TASK TO COMPLETE
Within the records below, reproduce without change the lines from the line that has "[Å^3/atom] | experiment |" through the line that has "r2SCAN+U | 12.3 | - |", and only those.

INFORMATION PROVIDED
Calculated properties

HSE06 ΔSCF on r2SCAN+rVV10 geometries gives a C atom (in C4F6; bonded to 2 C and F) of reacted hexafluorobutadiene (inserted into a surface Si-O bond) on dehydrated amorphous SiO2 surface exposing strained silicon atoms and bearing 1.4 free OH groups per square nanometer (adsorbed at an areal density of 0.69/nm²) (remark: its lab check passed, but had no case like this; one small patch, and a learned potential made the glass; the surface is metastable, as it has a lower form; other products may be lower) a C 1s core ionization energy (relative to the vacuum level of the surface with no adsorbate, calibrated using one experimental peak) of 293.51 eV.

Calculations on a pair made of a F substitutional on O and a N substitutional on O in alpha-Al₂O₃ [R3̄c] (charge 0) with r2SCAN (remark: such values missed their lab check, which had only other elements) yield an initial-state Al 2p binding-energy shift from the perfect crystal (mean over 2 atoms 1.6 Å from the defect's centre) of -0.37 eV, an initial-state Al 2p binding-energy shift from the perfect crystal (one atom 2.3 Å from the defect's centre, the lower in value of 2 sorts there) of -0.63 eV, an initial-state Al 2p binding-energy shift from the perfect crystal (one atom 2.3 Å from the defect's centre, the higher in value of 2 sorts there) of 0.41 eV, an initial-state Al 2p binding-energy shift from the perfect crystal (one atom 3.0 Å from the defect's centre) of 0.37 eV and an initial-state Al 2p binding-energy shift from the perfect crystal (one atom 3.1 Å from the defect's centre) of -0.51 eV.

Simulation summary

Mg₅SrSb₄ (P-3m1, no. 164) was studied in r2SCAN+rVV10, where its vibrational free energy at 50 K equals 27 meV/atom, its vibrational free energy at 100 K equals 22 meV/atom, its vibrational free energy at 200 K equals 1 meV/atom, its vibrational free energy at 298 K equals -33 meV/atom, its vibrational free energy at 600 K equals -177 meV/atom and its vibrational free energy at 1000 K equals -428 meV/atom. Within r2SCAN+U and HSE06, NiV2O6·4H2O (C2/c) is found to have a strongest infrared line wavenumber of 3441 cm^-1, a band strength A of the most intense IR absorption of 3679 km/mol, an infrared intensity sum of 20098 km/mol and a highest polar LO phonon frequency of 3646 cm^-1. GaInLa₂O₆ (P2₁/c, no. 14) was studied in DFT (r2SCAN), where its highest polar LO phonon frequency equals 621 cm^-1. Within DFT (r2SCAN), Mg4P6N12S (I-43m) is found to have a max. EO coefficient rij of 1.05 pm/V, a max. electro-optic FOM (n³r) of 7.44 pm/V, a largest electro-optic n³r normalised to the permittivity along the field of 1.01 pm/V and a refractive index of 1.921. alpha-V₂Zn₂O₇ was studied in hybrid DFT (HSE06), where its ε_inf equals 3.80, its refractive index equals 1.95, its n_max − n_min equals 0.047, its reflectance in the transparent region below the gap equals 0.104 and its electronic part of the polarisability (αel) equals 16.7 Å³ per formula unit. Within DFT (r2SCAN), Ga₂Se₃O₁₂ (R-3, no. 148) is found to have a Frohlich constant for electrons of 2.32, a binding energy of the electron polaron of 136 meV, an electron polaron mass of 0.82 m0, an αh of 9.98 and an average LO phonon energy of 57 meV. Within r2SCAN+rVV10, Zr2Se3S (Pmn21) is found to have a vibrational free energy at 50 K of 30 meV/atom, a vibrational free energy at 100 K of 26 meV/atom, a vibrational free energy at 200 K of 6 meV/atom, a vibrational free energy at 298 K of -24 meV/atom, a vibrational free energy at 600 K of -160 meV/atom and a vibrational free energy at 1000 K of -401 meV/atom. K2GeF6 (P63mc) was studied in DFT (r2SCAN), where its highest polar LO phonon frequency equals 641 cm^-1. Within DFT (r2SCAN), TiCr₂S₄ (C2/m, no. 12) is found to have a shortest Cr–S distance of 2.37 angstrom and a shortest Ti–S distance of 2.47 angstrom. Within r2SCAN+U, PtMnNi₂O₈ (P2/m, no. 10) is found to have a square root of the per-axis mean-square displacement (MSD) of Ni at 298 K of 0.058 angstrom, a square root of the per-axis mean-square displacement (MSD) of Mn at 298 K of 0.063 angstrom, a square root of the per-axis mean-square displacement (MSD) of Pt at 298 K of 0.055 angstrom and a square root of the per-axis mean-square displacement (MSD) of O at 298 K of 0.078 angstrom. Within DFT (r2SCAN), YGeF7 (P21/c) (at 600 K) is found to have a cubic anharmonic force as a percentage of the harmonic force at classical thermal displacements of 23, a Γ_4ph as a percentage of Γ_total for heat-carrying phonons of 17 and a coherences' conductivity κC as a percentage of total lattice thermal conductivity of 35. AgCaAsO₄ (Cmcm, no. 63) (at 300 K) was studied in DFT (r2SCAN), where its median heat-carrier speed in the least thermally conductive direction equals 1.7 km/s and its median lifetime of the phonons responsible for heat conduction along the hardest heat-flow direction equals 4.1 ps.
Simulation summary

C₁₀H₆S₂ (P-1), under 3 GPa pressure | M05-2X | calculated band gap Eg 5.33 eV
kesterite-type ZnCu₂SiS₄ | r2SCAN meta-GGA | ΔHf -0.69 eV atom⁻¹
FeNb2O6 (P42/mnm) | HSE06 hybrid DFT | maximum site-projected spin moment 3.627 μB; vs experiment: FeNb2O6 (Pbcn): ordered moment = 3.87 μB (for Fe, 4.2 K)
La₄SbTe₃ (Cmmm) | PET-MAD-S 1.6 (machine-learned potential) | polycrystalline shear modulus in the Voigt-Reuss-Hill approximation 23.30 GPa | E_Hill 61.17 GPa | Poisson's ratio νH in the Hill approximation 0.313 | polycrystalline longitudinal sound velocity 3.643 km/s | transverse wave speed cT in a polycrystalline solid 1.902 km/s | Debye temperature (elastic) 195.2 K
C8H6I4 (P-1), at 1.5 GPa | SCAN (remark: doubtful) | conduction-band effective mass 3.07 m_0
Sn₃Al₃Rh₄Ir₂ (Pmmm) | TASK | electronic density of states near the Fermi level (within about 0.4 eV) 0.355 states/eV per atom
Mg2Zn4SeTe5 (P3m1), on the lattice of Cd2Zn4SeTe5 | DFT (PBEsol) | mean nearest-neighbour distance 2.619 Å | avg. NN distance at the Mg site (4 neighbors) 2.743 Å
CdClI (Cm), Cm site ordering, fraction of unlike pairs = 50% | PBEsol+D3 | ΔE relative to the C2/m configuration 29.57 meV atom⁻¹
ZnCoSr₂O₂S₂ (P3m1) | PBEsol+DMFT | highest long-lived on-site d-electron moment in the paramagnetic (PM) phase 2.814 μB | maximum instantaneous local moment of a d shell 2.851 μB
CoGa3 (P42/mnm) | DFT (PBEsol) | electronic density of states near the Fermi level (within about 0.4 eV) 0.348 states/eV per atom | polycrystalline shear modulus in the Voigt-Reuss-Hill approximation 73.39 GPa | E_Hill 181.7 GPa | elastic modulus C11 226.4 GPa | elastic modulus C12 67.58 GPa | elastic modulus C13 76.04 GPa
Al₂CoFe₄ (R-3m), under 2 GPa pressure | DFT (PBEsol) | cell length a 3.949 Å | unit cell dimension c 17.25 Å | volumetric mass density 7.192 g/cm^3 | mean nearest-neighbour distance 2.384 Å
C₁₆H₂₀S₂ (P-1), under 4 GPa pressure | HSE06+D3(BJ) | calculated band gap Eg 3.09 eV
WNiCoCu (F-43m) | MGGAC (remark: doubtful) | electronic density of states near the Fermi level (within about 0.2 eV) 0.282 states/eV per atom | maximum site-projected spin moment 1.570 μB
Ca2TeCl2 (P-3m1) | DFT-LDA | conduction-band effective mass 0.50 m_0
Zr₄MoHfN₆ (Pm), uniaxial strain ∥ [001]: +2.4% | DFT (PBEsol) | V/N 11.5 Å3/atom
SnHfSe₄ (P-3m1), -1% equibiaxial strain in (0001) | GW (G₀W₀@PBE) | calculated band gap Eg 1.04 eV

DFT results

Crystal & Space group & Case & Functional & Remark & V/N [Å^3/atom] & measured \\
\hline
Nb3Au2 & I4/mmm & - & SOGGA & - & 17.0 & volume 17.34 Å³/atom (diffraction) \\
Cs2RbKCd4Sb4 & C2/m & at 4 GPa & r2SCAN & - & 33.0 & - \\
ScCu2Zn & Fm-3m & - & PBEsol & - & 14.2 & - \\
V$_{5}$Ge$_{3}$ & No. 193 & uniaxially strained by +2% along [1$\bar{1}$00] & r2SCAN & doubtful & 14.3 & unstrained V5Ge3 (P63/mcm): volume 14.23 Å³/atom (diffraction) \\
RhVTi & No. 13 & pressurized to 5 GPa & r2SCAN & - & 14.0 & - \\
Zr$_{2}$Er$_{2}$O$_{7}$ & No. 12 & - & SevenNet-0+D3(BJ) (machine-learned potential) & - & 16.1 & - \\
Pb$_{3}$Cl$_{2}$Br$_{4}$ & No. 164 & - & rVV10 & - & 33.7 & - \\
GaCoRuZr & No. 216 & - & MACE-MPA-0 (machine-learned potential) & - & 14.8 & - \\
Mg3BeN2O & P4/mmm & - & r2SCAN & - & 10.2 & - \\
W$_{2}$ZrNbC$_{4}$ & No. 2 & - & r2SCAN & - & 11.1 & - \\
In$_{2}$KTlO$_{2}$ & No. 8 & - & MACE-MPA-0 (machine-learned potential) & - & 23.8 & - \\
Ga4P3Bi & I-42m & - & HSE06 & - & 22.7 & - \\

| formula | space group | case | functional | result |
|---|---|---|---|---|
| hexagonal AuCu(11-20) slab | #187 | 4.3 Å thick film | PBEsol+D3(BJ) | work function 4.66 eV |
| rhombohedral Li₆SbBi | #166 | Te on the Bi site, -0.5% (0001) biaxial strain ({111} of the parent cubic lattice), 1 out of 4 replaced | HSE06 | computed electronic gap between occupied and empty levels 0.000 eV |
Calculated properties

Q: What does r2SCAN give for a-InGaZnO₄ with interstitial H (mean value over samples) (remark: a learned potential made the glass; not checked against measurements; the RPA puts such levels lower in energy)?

---

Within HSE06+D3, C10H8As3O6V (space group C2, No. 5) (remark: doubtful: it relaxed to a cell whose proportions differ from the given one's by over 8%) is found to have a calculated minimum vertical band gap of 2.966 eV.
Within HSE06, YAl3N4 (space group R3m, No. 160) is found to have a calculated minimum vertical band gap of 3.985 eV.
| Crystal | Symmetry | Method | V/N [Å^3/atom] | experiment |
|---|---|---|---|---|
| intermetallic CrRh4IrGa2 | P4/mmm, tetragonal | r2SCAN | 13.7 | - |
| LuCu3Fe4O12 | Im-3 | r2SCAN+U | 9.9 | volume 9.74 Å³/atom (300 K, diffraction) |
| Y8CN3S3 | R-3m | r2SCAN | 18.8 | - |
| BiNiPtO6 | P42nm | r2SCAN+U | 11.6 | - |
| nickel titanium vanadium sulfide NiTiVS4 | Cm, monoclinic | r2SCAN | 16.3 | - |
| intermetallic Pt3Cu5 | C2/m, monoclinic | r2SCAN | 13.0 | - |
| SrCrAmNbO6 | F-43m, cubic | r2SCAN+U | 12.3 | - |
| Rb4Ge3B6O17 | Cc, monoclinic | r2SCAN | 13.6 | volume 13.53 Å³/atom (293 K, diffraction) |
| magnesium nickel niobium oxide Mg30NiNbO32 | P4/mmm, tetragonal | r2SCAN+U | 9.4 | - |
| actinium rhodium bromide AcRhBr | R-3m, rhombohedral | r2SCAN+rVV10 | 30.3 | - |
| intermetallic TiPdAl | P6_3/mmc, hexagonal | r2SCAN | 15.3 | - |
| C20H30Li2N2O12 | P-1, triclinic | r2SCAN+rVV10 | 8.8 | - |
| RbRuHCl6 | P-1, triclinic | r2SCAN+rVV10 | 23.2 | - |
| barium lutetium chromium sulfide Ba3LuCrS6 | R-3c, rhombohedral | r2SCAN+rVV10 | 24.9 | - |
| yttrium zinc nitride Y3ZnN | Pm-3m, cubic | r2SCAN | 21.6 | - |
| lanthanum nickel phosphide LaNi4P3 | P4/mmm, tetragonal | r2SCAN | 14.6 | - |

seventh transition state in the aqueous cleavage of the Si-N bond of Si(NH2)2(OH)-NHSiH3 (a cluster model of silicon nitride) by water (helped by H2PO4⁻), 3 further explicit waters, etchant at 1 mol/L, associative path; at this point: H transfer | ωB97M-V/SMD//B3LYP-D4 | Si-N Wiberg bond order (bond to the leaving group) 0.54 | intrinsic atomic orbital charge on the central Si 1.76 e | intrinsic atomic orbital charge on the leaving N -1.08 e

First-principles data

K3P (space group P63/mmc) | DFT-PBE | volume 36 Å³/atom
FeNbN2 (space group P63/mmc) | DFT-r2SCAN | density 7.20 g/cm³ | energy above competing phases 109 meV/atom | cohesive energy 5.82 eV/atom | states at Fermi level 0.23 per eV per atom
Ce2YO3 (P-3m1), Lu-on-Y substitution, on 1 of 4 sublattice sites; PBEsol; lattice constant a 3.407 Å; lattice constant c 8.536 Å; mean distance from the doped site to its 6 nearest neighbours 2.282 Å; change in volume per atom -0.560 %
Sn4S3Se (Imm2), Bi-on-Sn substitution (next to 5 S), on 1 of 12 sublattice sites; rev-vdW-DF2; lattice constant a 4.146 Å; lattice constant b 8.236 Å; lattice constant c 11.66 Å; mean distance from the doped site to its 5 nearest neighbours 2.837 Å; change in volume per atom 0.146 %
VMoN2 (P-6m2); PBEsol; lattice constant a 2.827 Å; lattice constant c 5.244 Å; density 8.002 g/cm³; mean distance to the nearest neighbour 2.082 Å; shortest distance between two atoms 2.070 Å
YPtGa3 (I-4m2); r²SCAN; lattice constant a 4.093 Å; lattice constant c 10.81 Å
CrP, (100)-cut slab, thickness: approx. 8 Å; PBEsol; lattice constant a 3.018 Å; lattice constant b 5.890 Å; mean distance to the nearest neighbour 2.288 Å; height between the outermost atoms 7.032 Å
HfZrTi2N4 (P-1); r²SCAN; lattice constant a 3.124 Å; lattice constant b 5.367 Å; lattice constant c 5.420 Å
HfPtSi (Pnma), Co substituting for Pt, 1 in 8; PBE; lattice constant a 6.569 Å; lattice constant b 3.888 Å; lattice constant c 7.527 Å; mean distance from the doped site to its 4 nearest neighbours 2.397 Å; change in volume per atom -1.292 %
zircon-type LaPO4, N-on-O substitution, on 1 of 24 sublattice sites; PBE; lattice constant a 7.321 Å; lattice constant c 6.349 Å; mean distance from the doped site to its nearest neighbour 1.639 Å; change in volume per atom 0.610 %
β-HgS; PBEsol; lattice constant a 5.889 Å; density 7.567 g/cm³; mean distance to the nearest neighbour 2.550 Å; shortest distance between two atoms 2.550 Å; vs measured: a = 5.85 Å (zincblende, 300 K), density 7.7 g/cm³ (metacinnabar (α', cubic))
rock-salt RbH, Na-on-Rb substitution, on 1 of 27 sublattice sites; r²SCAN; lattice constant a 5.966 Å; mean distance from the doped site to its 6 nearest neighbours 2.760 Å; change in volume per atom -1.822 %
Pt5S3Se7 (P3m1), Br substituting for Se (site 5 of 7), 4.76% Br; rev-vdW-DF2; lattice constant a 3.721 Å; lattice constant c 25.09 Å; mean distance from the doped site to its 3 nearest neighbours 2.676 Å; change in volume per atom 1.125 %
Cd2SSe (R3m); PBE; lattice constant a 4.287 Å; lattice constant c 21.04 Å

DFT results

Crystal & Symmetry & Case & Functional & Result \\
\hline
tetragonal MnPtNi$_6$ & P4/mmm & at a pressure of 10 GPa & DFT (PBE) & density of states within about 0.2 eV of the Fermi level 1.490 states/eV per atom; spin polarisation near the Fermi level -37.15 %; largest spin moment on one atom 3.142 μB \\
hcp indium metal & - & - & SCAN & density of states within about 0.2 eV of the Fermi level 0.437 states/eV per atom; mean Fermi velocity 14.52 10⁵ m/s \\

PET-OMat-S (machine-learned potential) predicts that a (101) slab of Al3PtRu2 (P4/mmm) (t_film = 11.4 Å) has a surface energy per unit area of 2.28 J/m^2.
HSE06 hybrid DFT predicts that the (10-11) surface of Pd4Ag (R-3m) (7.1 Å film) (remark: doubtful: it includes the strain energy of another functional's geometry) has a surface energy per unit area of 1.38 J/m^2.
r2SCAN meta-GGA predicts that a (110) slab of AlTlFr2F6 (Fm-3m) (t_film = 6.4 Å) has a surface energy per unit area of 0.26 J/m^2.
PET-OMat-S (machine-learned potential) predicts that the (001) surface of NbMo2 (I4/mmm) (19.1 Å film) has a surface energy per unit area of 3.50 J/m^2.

RESULT OF THE TASK
| Crystal | Symmetry | Method | V/N [Å^3/atom] | experiment |
|---|---|---|---|---|
| intermetallic CrRh4IrGa2 | P4/mmm, tetragonal | r2SCAN | 13.7 | - |
| LuCu3Fe4O12 | Im-3 | r2SCAN+U | 9.9 | volume 9.74 Å³/atom (300 K, diffraction) |
| Y8CN3S3 | R-3m | r2SCAN | 18.8 | - |
| BiNiPtO6 | P42nm | r2SCAN+U | 11.6 | - |
| nickel titanium vanadium sulfide NiTiVS4 | Cm, monoclinic | r2SCAN | 16.3 | - |
| intermetallic Pt3Cu5 | C2/m, monoclinic | r2SCAN | 13.0 | - |
| SrCrAmNbO6 | F-43m, cubic | r2SCAN+U | 12.3 | - |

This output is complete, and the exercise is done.